SPEAKER_00:Yeah, everything you're saying makes a lot of sense and actually finding the spiritual path and the meaning, you know, for growth, for generational trauma, healing, all that stuff sounds great. And the follow-up question would be is like, I see my shadow work, I'm working with healing myself, and my kids still don't talk to me. So I'm healing myself, I'm having great relationships, and then there's this distorted relationship over here. And what do you say to a parent in that part? What's that next stage? Or is that just like I'm okay?

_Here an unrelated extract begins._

[3.174404, 2.689121, 5.85395], [3.165807, 2.618358, 13.665449], [3.15721, 2.547595, 21.476948], [0.0, -0.0, 0.0], [5.515403, 5.453237, 7.811499], [5.506806, 5.382474, 15.622998], [2.753403, 2.691237, 7.811499], [2.744806, 2.620474, 15.622998], [5.519701, 5.488619, 3.905749], [5.511104, 5.417856, 11.717248], [5.502507, 5.347093, 19.528747], [2.757701, 2.726619, 3.905749], [2.749104, 2.655856, 11.717248], [2.740507, 2.585093, 19.528747], [2.742411, 5.478564, 1.937366], [2.733814, 5.407801, 9.748865], [2.725217, 5.337038, 17.560364], [5.512526, 2.722504, 1.93086], [5.503929, 2.651741, 9.742359], [5.495332, 2.580978, 17.553858], [2.772992, 5.498673, 5.874133], [2.764395, 5.42791, 13.685632], [0.002877, 2.730734, 5.880638], [-0.00572, 2.659971, 13.692137], [5.509683, 2.589208, 21.503636], [1.35735, 1.186415, 23.512576], [1.35735, 1.186415, 31.636368], [1.35735, 1.186415, 39.76016], [4.11935, 1.186389, 23.512565], [4.11935, 1.186389, 31.636357], [4.11935, 1.186389, 39.760149], [4.11935, 1.186389, 47.883941], [1.357366, 3.948415, 23.512576], [1.357366, 3.948415, 31.636368], [1.357366, 3.948415, 39.76016], [4.119366, 3.948389, 23.512565], [4.119366, 3.948389, 31.636357], [4.119366, 3.948389, 39.760149], [4.119366, 3.948389, 47.883941], [5.500363, 5.329416, 25.543518], [5.500363, 5.329416, 33.66731], [5.500363, 5.329416, 41.791102], [2.738353, 2.567416, 25.543518], [2.738353, 2.567416, 33.66731], [2.738353, 2.567416, 41.791102], [1.35735, 1.186415, 27.574461], [1.35735, 1.186415, 35.698253], [1.35735, 1.186415, 43.822045], [4.11935, 1.186389, 27.574471], [4.11935, 1.186389, 35.698263], [4.11935, 1.186389, 43.822055], [1.357366, 3.948415, 27.574461], [1.357366, 3.948415, 35.698253], [1.357366, 3.948415, 43.822045], [4.119366, 3.948389, 27.574471], [4.119366, 3.948389, 35.698263], [4.119366, 3.948389, 43.822055], [5.500353, 5.329388, 21.481622], [5.500353, 5.329388, 29.605414], [5.500353, 5.329388, 37.729206], [5.500353, 5.329388, 45.852998], [2.738363, 2.567388, 29.605414], [2.738363, 2.567388, 37.729206], [2.738363, 2.567388, 45.852998], [5.500358, 5.329402, 23.51257], [5.500358, 5.329402, 31.636362], [5.500358, 5.329402, 39.760154], [2.738358, 2.567402, 23.51257], [2.738358, 2.567402, 31.636362], [2.738358, 2.567402, 39.760154], [2.762, 2.762, -0.0], [5.500358, 5.329402, 27.574466], [5.500358, 5.329402, 35.698258], [5.500358, 5.329402, 43.82205], [2.738358, 2.567402, 27.574466], [2.738358, 2.567402, 35.698258], [2.738358, 2.567402, 43.82205], [2.738368, 5.329425, 25.543518], [2.738368, 5.329425, 33.66731], [2.738368, 5.329425, 41.791102], [5.500348, 2.567425, 25.543518], [5.500348, 2.567425, 33.66731], [5.500348, 2.567425, 41.791102], [2.738348, 5.329379, 21.481622], [2.738348, 5.329379, 29.605414], [2.738348, 5.329379, 37.729206], [2.738348, 5.329379, 45.852998], [5.500368, 2.567379, 29.605414], [5.500368, 2.567379, 37.729206], [5.500368, 2.567379, 45.852998]]}, "structure_after_relaxing_A": {"symbols": ["O", "O", "O", "O", "O", "O", "O", "O", "O", "O", "O", "O", "O", "O", "O", "O", "O", "O", "O", "O", "O", "O", "O", "O", "O", "O", "O", "O", "O", "O", "O", "O", "O", "Nb", "Nb", "Nb", "Sb", "Sb", "Sb", "Sb", "Sb", "Sb", "Sb", "Sb", "Ag", "Ag", "Ag", "Ag", "Ag", "Ag", "Ag", "Ag", "Ag", "Ag", "Ag", "O", "O", "O", "O", "O", "O", "O", "O", "O", "O", "O", "O", "O", "O", "O", "O", "O", "O", "O", "O", "O", "O", "O", "O", "O", "O", "O", "O", "O", "O", "O", "O", "O", "O", "O", "O", "O", "O", "O", "Ti", "Ti", "Ti", "Ti", "Ti", "Ti", "Ti", "Ti", "Ti", "Ti", "Ti", "Ti", "Ti", "Ba", "Ba", "Ba", "Ba", "Ba", "Ba", "Ba", "Ba", "Ba", "Ba", "Ba", "Ba", "Ba"], "cell": [[5.524, 0.0, 0.0], [0.0, 5.524, 0.0], [-0.023642, -0.194598, 47.883946]], "positions": [[1.399618, 1.201041, 47.752142], [1.531868, 1.160253, 7.565945], [1.542107, 1.063176, 15.362975], [4.279384, 1.464331, 8.068393], [4.30219, 1.422066, 15.829503], [1.368383, 3.931877, 47.754082], [1.227422, 3.918144, 7.554605], [1.194396, 3.81948, 15.42073], [3.974938, 4.222221, 8.057053], [3.938148, 4.166402, 15.877889], [0.310725, 5.546074, 2.005704], [0.343716, 5.436073, 9.774377], [0.249776, 5.435579, 17.578528], [2.451631, 2.788628, 2.007921], [2.332402, 2.693353, 9.769047], [2.382421, 2.462728, 17.570398], [1.134254, 1.589936, 4.199645], [1.141941, 1.501778, 12.010828], [1.123173, 1.434161, 19.842699], [3.879762, 1.090324, 3.634122], [3.898703, 1.04864, 11.416183], [3.86928, 0.934048, 19.38521], [1.628737, 4.347441, 4.208416], [1.599506, 4.263071, 12.018314], [1.621209, 4.205484, 19.553349], [4.3962, 3.850926, 3.636862], [4.356268, 3.809933, 11.423669], [4.355929, 3.722159, 19.287301], [5.16318, 5.469851, 5.861464], [5.154493, 5.399638, 13.66012], [3.183562, 2.689351, 5.872341], [3.165807, 2.618358, 13.665449], [2.941769, 2.611369, 21.486256], [-0.015995, -0.034629, 0.039713], [5.515403, 5.453237, 7.811499], [5.500582, 5.393832, 15.622953], [2.753403, 2.691237, 7.811499], [2.746198, 2.61563, 15.616519], [5.519187, 5.484502, 3.930241], [5.511104, 5.417856, 11.717248], [5.516389, 5.338464, 19.530651], [2.763831, 2.721965, 3.946098], [2.749104, 2.655856, 11.717248], [2.737418, 2.575769, 19.518944], [2.774228, 5.454536, 1.883797], [2.733814, 5.407801, 9.748865], [2.725336, 5.350887, 17.542552], [5.48948, 2.689406, 1.882487], [5.503929, 2.651741, 9.742359], [5.508293, 2.59825, 17.563229], [2.771508, 5.498771, 5.886088], [2.764395, 5.42791, 13.685632], [0.011406, 2.731804, 5.891609], [-0.00572, 2.659971, 13.692137], [5.504163, 2.605897, 21.709844], [1.366594, 1.146806, 23.53112], [1.35735, 1.186415, 31.636368], [1.345878, 1.175927, 39.746495], [4.133295, 1.152897, 23.588786], [4.11935, 1.186389, 31.636357], [4.127083, 1.176008, 39.749763], [4.133901, 1.249619, 47.951096], [1.37421, 3.907116, 23.544437], [1.357366, 3.948415, 31.636368], [1.345755, 3.957102, 39.746313], [4.103334, 3.940984, 23.618752], [4.119366, 3.948389, 31.636357], [4.126933, 3.957288, 39.749581], [4.085526, 3.971627, 47.945456], [5.523628, 5.334343, 25.559862], [5.500363, 5.329416, 33.66731], [5.503889, 5.327985, 41.819235], [2.734198, 2.561373, 25.567534], [2.738353, 2.567416, 33.66731], [2.730902, 2.566785, 41.706753], [1.361628, 1.195998, 27.599232], [1.35735, 1.186415, 35.698253], [1.348638, 1.181873, 43.819031], [4.125212, 1.194363, 27.59006], [4.11935, 1.186389, 35.698263], [4.119698, 1.179672, 43.792008], [1.362493, 3.95768, 27.595409], [1.357366, 3.948415, 35.698253], [1.350373, 3.952867, 43.820514], [4.126173, 3.957385, 27.587371], [4.119366, 3.948389, 35.698263], [4.122207, 3.950679, 43.793423], [5.420795, 5.200201, 21.495919], [5.50159, 5.331659, 29.612219], [5.500353, 5.329388, 37.729206], [5.446096, 5.33472, 45.935751], [2.742814, 2.57079, 29.614217], [2.738363, 2.567388, 37.729206], [2.771829, 2.566489, 45.764731], [5.494227, 5.399692, 23.564589], [5.500358, 5.329402, 31.636362], [5.499988, 5.329243, 39.68156], [2.754686, 2.645051, 23.556534], [2.738358, 2.567402, 31.636362], [2.737017, 2.567356, 39.800137], [2.691535, 2.720214, 0.176922], [5.505281, 5.328364, 27.597245], [5.500358, 5.329402, 35.698258], [5.488942, 5.326801, 43.699364], [2.741457, 2.565345, 27.589499], [2.738358, 2.567402, 35.698258], [2.733972, 2.564507, 43.909725], [2.742064, 5.343389, 25.580659], [2.738368, 5.329425, 33.66731], [2.734316, 5.328384, 41.772793], [5.509667, 2.581862, 25.548492], [5.500348, 2.567425, 33.66731], [5.497616, 2.566217, 41.773008], [2.73179, 5.368968, 21.649201], [2.740965, 5.330728, 29.615177], [2.738348, 5.329379, 37.729206], [2.728402, 5.323366, 45.826559], [5.502588, 2.568971, 29.612627], [5.500368, 2.567379, 37.729206], [5.488275, 2.559094, 45.829714]]}}, "run_times": ["r²SCAN relaxation of a strained layer in the DFT code, 4 runs (20 atoms): 35 to 119 s each on 16 vCPUs (Intel Xeon).", "r²SCAN bands and permittivity of a strained layer in the DFT code, 2 runs (20 atoms): 29 to 223 s each on 16 vCPUs (AMD EPYC, Intel Xeon).", "r²SCAN, HSE06, dielectric-dependent hybrid and spin–orbit levels of a strained layer in the DFT code, 2 runs (20 atoms): 61 to 376 s each on 16 vCPUs (AMD EPYC, Intel Xeon).", "r²SCAN relaxation of the superlattice (120 atoms): 293 s on 16 vCPUs (AMD EPYC)."]}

SPEAKER_01:You create the possibility that one day that child will become an adult, and that as they go through their process of healing, because that's going to be traumatic to be alienated from your father or whoever, it's going to be traumatic for them. They're going to have to deal with it. And on their healing journey, because they probably now to help make sense of their reality, they probably have to see you as the bad guy. Right? You've been placed as the villain in someone's story, or your father was a terrible person and he was a bad guy. And so my work, because I've been placed as the villain as well in someone's story. And so my work has been to surrender to allowing myself to be the bad guy, to love those parts of me, and to create a possibility of reconciliation one day, because that child is going to be an adult one day and they will figure it out. I mean, the truth does come out at some point. Because I mean, we're living in an uncertainty. And so what I would do is I would pray that I get the opportunity to reconcile, and that will be a beautiful experience as they go through their healing journey and that I'm here whenever they're ready.
SPEAKER_00:That's wonderful. And must probably happen a good amount of times, but there's also this thing where that's never going to happen. In the shadow work, where's the shadow work and going, oh, this is never going to change? This is actually what's going to happen. Is there a release? Is there some kind of reconciliation with, oh yeah, I don't have any control in life. It's just going to be this way.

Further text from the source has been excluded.